My family spent a couple of vacation days together last week. We traveled to a town a couple of hours away and did some sight-seeing. As we were shuttling between our hotel and one of several places of interest, my husband was listening to some music on the car radio – classical music.
I can’t remember the exact piece, but in the music, one section of the orchestra (I think it was the strings) was playing a very repetitive series of notes. They were all the same rhythmic value and mostly of the same tone: the same note repeated again and again and again while another part of the orchestra took up the melody and movement of the arrangement.
My daughter, MG, who plays the violin, was listening and commented, “This is so boring!” My husband reminded her that this series of repeated notes was actually very difficult to play, not because of any technical intricacies involved, but because of the very real possibility of losing count of the measures during the extended monotony of the playing. The ease of the part was its danger, and its repetition was its trap.

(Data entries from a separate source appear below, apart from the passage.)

Machine-learning estimates.

ML-r²SCAN gives PbC4O9 (space group C2) a longitudinal e_max of 0.61 C/m².

ML-r²SCAN gives bismuth nickelate (BiNiO3) (space group R3, no. 146) a longitudinal e_max of 0.89 C/m².

ML-r²SCAN+rVV10 and r²SCAN predicts that ordered K0.5Na0.5GaTeS (space group P21, no. 4) has a longitudinal e_max of 0.25 C/m².

ML-r²SCAN predicts that CaZn4O5 (space group P3m1) has a longitudinal e_max of 1.35 C/m².

ML-r²SCAN+rVV10 and r²SCAN gives ordered ZnGeSb1.5P0.5 (space group C2, no. 5) a longitudinal e_max of 0.18 C/m².

ML-r²SCAN+U and HSE06 gives YCrWO6 (space group Pna21) a longitudinal e_max of 0.40 C/m².

ML-r²SCAN+rVV10 and r²SCAN gives Ca2Mg2InGaGe4P10 (space group Fmm2) a longitudinal e_max of 0.46 C/m².

ML-r²SCAN+rVV10 and r²SCAN gives Cd3Se2S (space group R3, no. 146) a longitudinal e_max of 0.31 C/m².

# Surrogate-model predictions for materials that may not exist

amorphous Co71Cu16Si13 oxide / ML-DFT-r2SCAN (remark: a learned potential made the glass) / static dielectric constant: 11.7
a-Sb-Te-Se-Nb (35 at.% Te, 20 at.% Se and 10 at.% Nb, balance Sb) / ML-DFT-r2SCAN (remark: a learned potential made the glass) / static dielectric constant: 36.6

At the ML-r2SCAN+rVV10 level, the tetragonal PbBrF(001)/tetragonal PdS(100) interface shows a shortest distance across of 2.6 Å.
At the ML-r2SCAN+rVV10 level, the tetragonal BaHCl(001)/cubic LiH(100) interface, coincidence cell 2 shows a shortest distance across of 2.6 Å.
At the ML-r2SCAN+rVV10 level, the cubic Rh(110)/rhombohedral RbLaO2(10-14) interface shows a shortest distance across of 2.1 Å.
At the ML-r2SCAN+rVV10 level, the cubic Cu(100)/orthorhombic PtGeSe(010) interface shows a shortest distance across of 2.4 Å.
According to ML-r2SCAN+rVV10, the cubic Rh2P(111)/orthorhombic RuSb2(101) interface, coincidence cell 3 has a shortest distance across of 2.5 Å.
According to ML-r2SCAN+rVV10, P21/m Zn3Mo2O9(10-2) on Fm-3m TaN(100) has a shortest distance across of 2.0 Å.
At the ML-r2SCAN+rVV10 level, the cubic PrMg(110)/tetragonal MoO2(001) interface shows a shortest distance across of 2.1 Å.
According to ML-r2SCAN+rVV10, the orthorhombic VB(010)/rhombohedral SbI3(0001) interface has a shortest distance across of 2.6 Å.
According to ML-r2SCAN+rVV10, the hexagonal PtSn(10-10)/orthorhombic Ag2BaSnSe4(010) interface has a shortest distance across of 2.6 Å.
At the ML-r2SCAN+rVV10 level, the orthorhombic Ta5B6(010)/tetragonal ZrO2(001) interface shows a shortest distance across of 1.9 Å.
According to ML-r2SCAN+rVV10, the orthorhombic BaZnF4(010)/rhombohedral Al2O3(0001) interface has a shortest distance across of 1.8 Å.
According to ML-r2SCAN+rVV10, P3121 BaZnO2(10-10) on P63/mmc MoS2(0001) has a shortest distance across of 2.5 Å.
At the ML-r2SCAN+rVV10 level, the cubic AlP(100)/rhombohedral SrUO4(11-20) interface shows a shortest distance across of 1.7 Å.
At the ML-r2SCAN+rVV10 level, the cubic SrPd2(111)/hexagonal Tb(0001) interface shows a shortest distance across of 2.7 Å.
At the ML-r2SCAN+rVV10 level, the trigonal CaI2(0001)/cubic SrTiO3(100) interface, coincidence cell 2 shows a shortest distance across of 3.3 Å.
At the ML-r2SCAN+rVV10 level, the orthorhombic PdSi(011)/tetragonal GeO2(110) interface shows a shortest distance across of 1.7 Å.
At the ML-r2SCAN+rVV10 level, the hexagonal Co(0001)/hexagonal V2GaC(0001) interface shows a shortest distance across of 2.4 Å.
At the ML-r2SCAN+rVV10 level, the cubic Mg2Ge(110)/cubic Pb(111) interface shows a shortest distance across of 2.9 Å.
At the ML-r2SCAN+rVV10 level, the hexagonal BaAgSb(10-12)/cubic SrTiO3(100) interface shows a shortest distance across of 2.5 Å.
At the ML-r2SCAN+rVV10 level, Fm-3m BaTe(100) on I-42d SiO2(110) shows a shortest distance across of 2.5 Å.
At the ML-r2SCAN+rVV10 level, the cubic YPt3(100)/cubic ScF3(110) interface shows a shortest distance across of 2.2 Å.
According to ML-r2SCAN+rVV10, the tetragonal TlInSe2(211)/tetragonal Ca4P2O(001) interface has a shortest distance across of 2.7 Å.
According to ML-r2SCAN+rVV10, the SiO2(100) [P41212]/orthorhombic Rh2S3(100) interface has a shortest distance across of 1.9 Å.
According to ML-r2SCAN+rVV10, P63/mmc Er(0001) on P-3m1 TiSe2(0001) has a shortest distance across of 2.8 Å.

Approximate values from a learned model for known or invented materials

Calculations on Ti20Ir21Pd4Au3 (Cc) with ML-r2SCAN meta-GGA yield a bare plasma frequency ω_pl of 2.0 eV.
Calculations on Ag3 Rb1 S5 Tb2 (P2_1/m) with ML-r2SCAN+rVV10 yield an effective mass of electrons of 0.4 m_e.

ML-r2SCAN+rVV10 gives the (001) face of niobium pentoxide (Nb₂O₅) (P2₁/m, No. 11) (from the bulk band edges) a VBM depth below vacuum of 9.09 eV.
ML-r2SCAN+U gives the (011̄2) face of Fe2 O12 U3 (R3̄, No. 148) (from the bulk band edges) a VBM depth below vacuum of 7.52 eV.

Estimates, from a fitted model

ML-estimated band gap [eV]:
Si0.75Ge0.25O2 [P4_32_12, tetragonal] 7.07
Ca3FeSbO7 2.39
SrH3NO5 4.41
CsScS2 3.18
Rb4V3Se14 1.30
Zn0.4Ca0.6CoPO5H 3.79
LiVTl4NO3F 2.15
CuH10Se0.95Te0.05O9 3.53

ML-r²SCAN gives Ca2V2CuAg3Cl6F10 (space group P-1) a hole mass of 9.2 m_e.

ML-r²SCAN predicts that Li16CrS7O32 (space group Fddd, no. 70) has a hole mass of 26.2 m_e.

ML-r²SCAN+rVV10 predicts that GdInCl6 (space group C2, no. 5) has a hole mass of 2.70 m_e.

ML-r²SCAN predicts that Na3MgZn3GaSiS9 (space group I-42m, no. 121) has a hole mass of 1.46 m_e.

ML-HSE06 with spin-orbit coupling where it matters, averaged at 300 K predicts that Hg2Cd3SeS4 (space group I-4m2, no. 119) has a mean hole mass in HSE06 of 0.81 mₑ.

ML-r²SCAN+rVV10 predicts that RbAgBr2 (space group Cmcm) has a hole mass of 1.32 m_e.

ML-r²SCAN+rVV10 predicts that C15H7N3O2 (space group P2_1/m, no. 11) has a hole mass of 4.1 m_e.

ML-r²SCAN gives AuSbS2F6 (space group C2/c, no. 15) a hole mass of 6.0 m_e.

ML-r²SCAN predicts that ZnBeS2 (space group P31c, no. 159) has a hole mass of 0.81 m_e.

ML-r²SCAN+rVV10 gives C24H32N2F4 (space group P-1, no. 2) a hole mass of 9.9 m_e.

ML-r²SCAN gives BaGe3F9 (space group Amm2) a hole mass of 2.82 m_e.

ML-r²SCAN+rVV10 predicts that NaLiTc2O8 (space group P2_1, no. 4) has a hole mass of 13.0 m_e.

ML-r²SCAN gives La6Al2GeS14 (space group P3, no. 143) a hole mass of 1.44 m_e.

ML-r²SCAN gives Tl2TiF6 (space group P-3m1, no. 164) a hole mass of 1.92 m_e.

ML-r²SCAN gives Mg2EuNi2NbO8 (space group I4/mcm, no. 140) a hole mass of 2.77 m_e.

ML-r²SCAN+rVV10 gives LaHg2PbCl2O3 (space group R-3m, no. 166) a hole mass of 2.12 m_e.

ML-r²SCAN+rVV10 predicts that NH4In4Br5 (space group P-4, no. 81) has a hole mass of 1.44 m_e.

ML-r²SCAN predicts that K2Ru3Te8 (space group C2/m, no. 12) has a hole mass of 1.66 m_e.

ML-r²SCAN+rVV10 gives Tl3La2AcTe6 (space group C2/m, no. 12) a hole mass of 0.298 m_e.

ML-r²SCAN+rVV10, averaged at 300 K predicts that Ba3Cd2P6O20 (space group P-1, no. 2) has a mean hole mass of 12.0 mₑ.

ML-r²SCAN+rVV10 predicts that C13H14BrFO3S (space group P-1, no. 2) has a hole mass of 10.6 m_e.

ML-r²SCAN+rVV10 predicts that RbIBr4 (space group I4/mcm, no. 140) has a hole mass of 9.2 m_e.

ML-r²SCAN+U gives Cs2MoF6 (space group P-3m1, no. 164) a hole mass of 28.2 m_e.

ML-r²SCAN+U predicts that NaHg2RuO6 (space group R3) has a hole mass of 4.5 m_e.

There was a pause of thoughtful silence among us. My husband, my daughter and I have played in large musical groups and we were all able to painfully remember the consequences of losing count of the measures.
Then I thought about my life. Sometimes it seems that I’m in a portion of the music where there is no musicality, just a single note repeated again and again, day in and day out, no variation of rhythm or tone. In the drudgery and sameness of daily living, I am apt to lose count of the measures. I lose the consciousness that I’m “playing” and cooperating along with others. My part is not the only part, there is other orchestration involved. Am I faithfully hitting the right notes – again and again? Am I willing to play such a mundane repeating part – to fill out the sound of a greater symphony?